Think of Characters as Actors in a Play

The principle I always go on in writing a novel is to think of the characters in terms of actors in a play. I say to myself, if a big name were playing this part, and if he found that after a strong first act he had practically nothing to do in the second act, he would walk out. Now, then, can I twist the story so as to give him plenty to do all the way through? I believe the only way a writer can keep himself up to the mark is by examining each story quite coldly before he starts writing it and asking himself it is all right as a story.

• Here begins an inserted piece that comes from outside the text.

Simulation summary

When V3Au2 (110) (I4/mmm, no. 139) (d_slab = 8.6 Å) is calculated with r2SCAN+SOC, the density of states within about 0.2 eV of the Fermi energy is 0.773 states/eV per atom. When TiIrO4 (110) (I41md, no. 109) (d_slab = 9.3 Å) is calculated with DFT-r2SCAN, the E_vac − E_VBM is 6.74 eV. When IrRh2Zn (100) (I4/mmm, no. 139) (d_slab = 7.6 Å) is calculated with optPBE-vdW, the calculated electronic band gap is 0.00 eV. We ran DFT-r2SCAN on Mg4Cd2Y3Ag3 (Imm2, no. 44) and found that its volume per atom is 21.7 Å3/atom. We ran DFT-PBEsol on the Sn_In defect (6-fold site) in CsIn3 (F222, no. 22) (1/18 substitution) and found that its density of states within about 0.4 eV of the Fermi energy is 0.332 states/eV per atom. We ran DFT-HSE06 on Cd6SO5 (R3, no. 146) and found that its formation enthalpy is -0.96 eV per atom. We ran r2SCAN+SOC on SrZnGa (010) (Imm2, no. 44) (d_slab = 11.3 Å) (remark: doubtful) and found that its density of states within about 0.2 eV of the Fermi energy is 0.410 states/eV per atom. We ran vdW-DF2 on the (100) surface of MoCoGa (I4mm) (11.0 Å film) and found that its net spin moment is 0.21 μ_B/atom. When Mo substituting for Cu in L10 AuCu (P4/mmm) (1 in 16) is calculated with DFT-PBEsol, the substitutional energy is 1.80 eV. We ran DFT-PBEsol on A15 Nb3Al (Pm-3n) and found that its density of states within about 0.4 eV of the Fermi energy is 1.266 states/eV per atom. When stannite-type Zn2CuGaS4 is calculated with TASK, the calculated electronic band gap is 2.55 eV. We ran SCAN+rVV10 on the neutral V_I defect (5-fold site) in α-cesium tetraiodocadmate (P21/m, no. 11) (28 atoms per supercell) (remark: doubtful) and found that its total spin magnetic moment of the cell is 0.999 Bohr magnetons. We ran mBEEF on the W_Nb defect (6-fold site) in Nb2V2C3 (R3m, no. 160) (1/8 substitution) and found that its density of states within about 0.4 eV of the Fermi energy is 0.528 states/eV per atom. When the neutral Ag_i defect in Ag5Cu (P4/mmm, no. 123) (24 atoms per supercell) is calculated with HSEsol, the density of states within about 0.4 eV of the Fermi energy is 0.219 states/eV per atom. We ran DFT-r2SCAN on the neutral V_Ti defect (8-fold site) in MgTi3Co4 (R-3m, no. 166) (32 atoms per supercell) (remark: doubtful) and found that its density of states within about 0.4 eV of the Fermi energy is 0.483 states/eV per atom, its spin polarisation in the vicinity of the Fermi level is 32.30 %, its total spin magnetic moment of the cell is 4.958 Bohr magnetons and its highest spin moment of any atom is 0.986 Bohr magnetons. When the neutral V_N defect in Zr3CN (R3m, no. 160) (35 atoms per supercell) is calculated with DFT-PBEsol (remark: doubtful: the average over energy may be far from the value at the Fermi level itself, and can even change the other way), the density of states within about 0.4 eV of the Fermi energy is 0.567 states/eV per atom.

I mean, once you go saying to yourself, "This is a pretty weak plot as it stands, but if I’m such a hell of a writer that my magic touch will make it okay," you’re sunk. If they aren’t in interesting situations, characters can’t be major characters, not even if you have the rest of the troop talk their heads off about them.

P.G. WODEHOUSE

Why Short Stories?

Why short stories? I really don’t know. Maybe it’s at least partly because I’m very slow—I’m a shockingly slow reader, I write extremely slowly, I walk slowly, I think slowly. Much of my reading when I was young was short fiction, because it takes me about as long to read a story as it takes most people to read a novel, and I suppose I developed a taste for the sort of mystery to which concision is especially conducive, and for the athleticism that lacunae ask of the reader.

DEBORAH EISENBERG

A Piece of Writing Is Either Good Or Not

I don’t write very much nonfiction, and, to be honest, when I do I have the sense that I’m tricking somebody because I don’t entirely understand the distinction. A piece of writing is either good or not. The good is true, the not good is false. Everything a person writes should be infused with her opinions, thoughts, feelings, moods, dreams. Basically, the goal is to have a really good infusion mechanism worked out.

YELENA AKHTIORSKAYA

Writing Is an Addiction

Writing … is an addiction, an illusory release, a presumptuous taming of reality, a way of expressing lightly the unbearable. That we age and leave behind this litter of dead, unrecoverable selves is both unbearable and the commonest thing in the world — it happens to everybody. In the morning light one can write breezily, without the slight acceleration of one’s pulse, about what one cannot contemplate in the dark without turning in panic to God. In the dark one truly feels that immense sliding, that turning of the vast earth into darkness and eternal cold, taking with it all the furniture and scenery, and the bright distractions and warm touches, of our lives. Even the barest earthly facts are unbearably heavy, weighted as they are with our personal death. Writing, in making the world light — in codifying, distorting, prettifying, verbalizing it — approaches blasphemy.

JOHN UPDIKE

Get the Reader Into the Story

As I wrote A Wild Sheep Chase, I came to feel strongly that a story, a monogatari, is not something you create. It is something that you pull out of yourself. The story is already there, inside you. You can’t make it, you can only bring it out. This is true for me, at least: it is the story’s spontaneity. For me, a story is a vehicle that takes the reader somewhere. Whatever information you may try to convey, whatever you may try to open the reader’s emotions to, the first thing you have to do is get that reader into the vehicle. And the vehicle–the story–the monogatari–must have the power to make people believe. These above all are the conditions that a story must fulfill.